By Petar Komnenic
PODGORICA: NATO urged Montenegro on Thursday to put into practice the reforms it has adopted to join the Western military alliance, with a decision due in December on whether to take in the tiny Adriatic republic over the objections of Russia.
Sixteen years after NATO bombed targets in Montenegro during the Kosovo war, ambassadors of the North Atlantic Council were holding a two-day meeting in the ex-Yugoslav republic, the latest signal of the alliance's resolve to expand further in the Balkans.
Membership for the mountainous country of 650,000 people would mark the first expansion of NATO ranks in ex-Communist eastern Europe since Montenegro's neighbours Albania and Croatia joined in 2009, and the first since Russia-Western tensions flared over Ukraine.
NATO Secretary-General Jens Stoltenberg said the visit would give envoys the chance to hear first hand of Montenegro's readiness, or not, to join; opponents of the ruling party, enjoying an unbroken hold on power for more than two decades, say progress on democracy, rule of law and the fight against corruption is on paper only.
The government says it has taken concrete steps to improve the independence of the judiciary, the conduct of elections, freedom of media and made a number of high-profile arrests in a stepped-up anti-corruption campaign. Some rights groups and the political opposition, however, say progress has been piecemeal.

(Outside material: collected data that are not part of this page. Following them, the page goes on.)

Relaxed structures: Cs4PCl

One point defect at a time was put into Cs4PCl: Cl-on-P antisite; Cl vacancy. The perfect cell has 24 atoms. Its lattice was held, and the atoms relaxed.

Cs4PCl (Pmc21), relaxed in PBE (VASP):
{"group": "Pmc2_1", "cell": {"a": 5.849, "b": 11.05, "c": 8.888}, "sites": [["Cl", "2a", 0, 0.36, 0.2617], ["Cs", "2a", 0, 0.1007, 0.4982], ["Cs", "2a", 0, 0.3202, 0.8648], ["Cs", "2b", 0.5, 0.1366, 0.1365], ["Cs", "2b", 0.5, 0.4159, 0.5027], ["P", "2b", 0.5, 0.1705, 0.7361]]}

A neutral Cl-on-P antisite in Cs4PCl (Pmc21), 24-atom cell, spin-polarized, relaxed in PBE (VASP):
24
Lattice="-5.8491 0 -8.8884 5.8491 0 -8.8884 0 -11.0501 0" pbc="T T T"
Cs 0.097 -7.65 -16.918
Cl -0.371 -4.384 -15.585
Cs -0.124 -9.479 -13.534
Cs -0.022 -3.425 -12.047
Cl 0.543 -6.804 -11.298
P -2.925 -2.053 -10.888
Cs -2.925 -9.708 -10.422
Cl 2.925 -2.111 -10.339
Cs 2.925 -9.686 -10.095
Cs 2.925 -5.203 -8.999
Cs -2.925 -4.61 -8.711
Cs -5.411 -1.091 -8.41
Cs -0.438 -1.091 -8.41
Cs -0.097 -7.65 -8.03
P -2.925 -9.396 -6.8
P 2.925 -9.015 -6.733
Cl 0.371 -4.384 -6.697
Cs 2.925 -1.44 -5.66
Cs -2.925 -1.166 -4.957
Cs -2.925 -6.445 -4.882
Cs 2.925 -6.102 -4.804
Cs 0.124 -9.479 -4.645
Cs 0.022 -3.425 -3.159
Cl -0.543 -6.804 -2.41

A neutral Cl vacancy in Cs4PCl (Pmc21), 24-atom cell, spin-polarized, relaxed in PBE (VASP):
23
Lattice="-5.8491 0 -8.8884 5.8491 0 -8.8884 0 -11.0501 0" pbc="T T T"
Cs 0 -1.127 -17.765
Cs 0 -7.564 -16.588
Cs 0 -9.951 -13.312
Cs 0 -3.468 -12.186
Cl 0 -7.029 -11.159
P -2.92 -1.869 -10.981
P 2.92 -1.869 -10.981
Cs -2.919 -9.529 -10.085
Cs 2.919 -9.529 -10.085
Cs -2.781 -4.655 -9.016
Cs 2.781 -4.655 -9.016
Cs 0 -1.099 -8.866
Cs 0 -7.521 -7.642
Cl 0 -3.968 -6.759
P -2.917 -9.173 -6.536
P 2.917 -9.173 -6.536
Cs -2.83 -1.491 -5.652
Cs 2.83 -1.491 -5.652
Cs -2.925 -6.462 -4.462
Cs 2.925 -6.462 -4.462
Cs 0 -9.913 -4.384
Cs 0 -3.552 -3.211
Cl 0 -7.073 -2.322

"In the few years since regaining its independence, Montenegro has made great efforts and achieved a great deal," Stoltenberg said in his opening remarks to the Council.
"It is now important for Montenegro to show these systems are performing, delivering the results for which they were created."
Moscow has described NATO's extension in the Balkans, where Russia has historically portrayed itself as a protector of Orthodox Christianity, as a "provocation".
The United States has signalled its support for Montenegro's accession, but diplomats say France is uncertain given the sensitivity of relations with Russia and the fragility of a ceasefire in eastern Ukraine.
Supporters of Montenegro's membership bid say it would send a message to Russia that it cannot halt NATO's expansion, though it is much less contentious step than the alliance's earlier overtures to the likes of former Soviet Georgia, whose own membership ambitions were quashed by a war with Russia in 2008.
Montenegro's breathtaking Adriatic coastline has seen an influx of Russian private money, homebuyers and tourists since the country split from a state union with Serbia in 2006.
But Podgorica's relations with Moscow have long been uneasy given the Montenegrin government's pursuit of closer integration within the West largely since the end in 1995 of the wars over the break-up of old federal Yugoslavia.
Ties deteriorated further when Montenegro joined EU sanctions against Russia over its annexation of Ukraine's Crimean peninsula and support for pro-Russian separatists in eastern Ukraine.
Stoltenberg noted too the need to work on public support in Montenegro for joining NATO, with opinion polls mixed.
Some in the country, notably ethnic Serbs, oppose joining an alliance that bombed Serbia and Montenegro as the surviving members of a rump Yugoslavia in 1999 to halt the killing and expulsion of ethnic Albanian civilians in Serbia's then Kosovo province.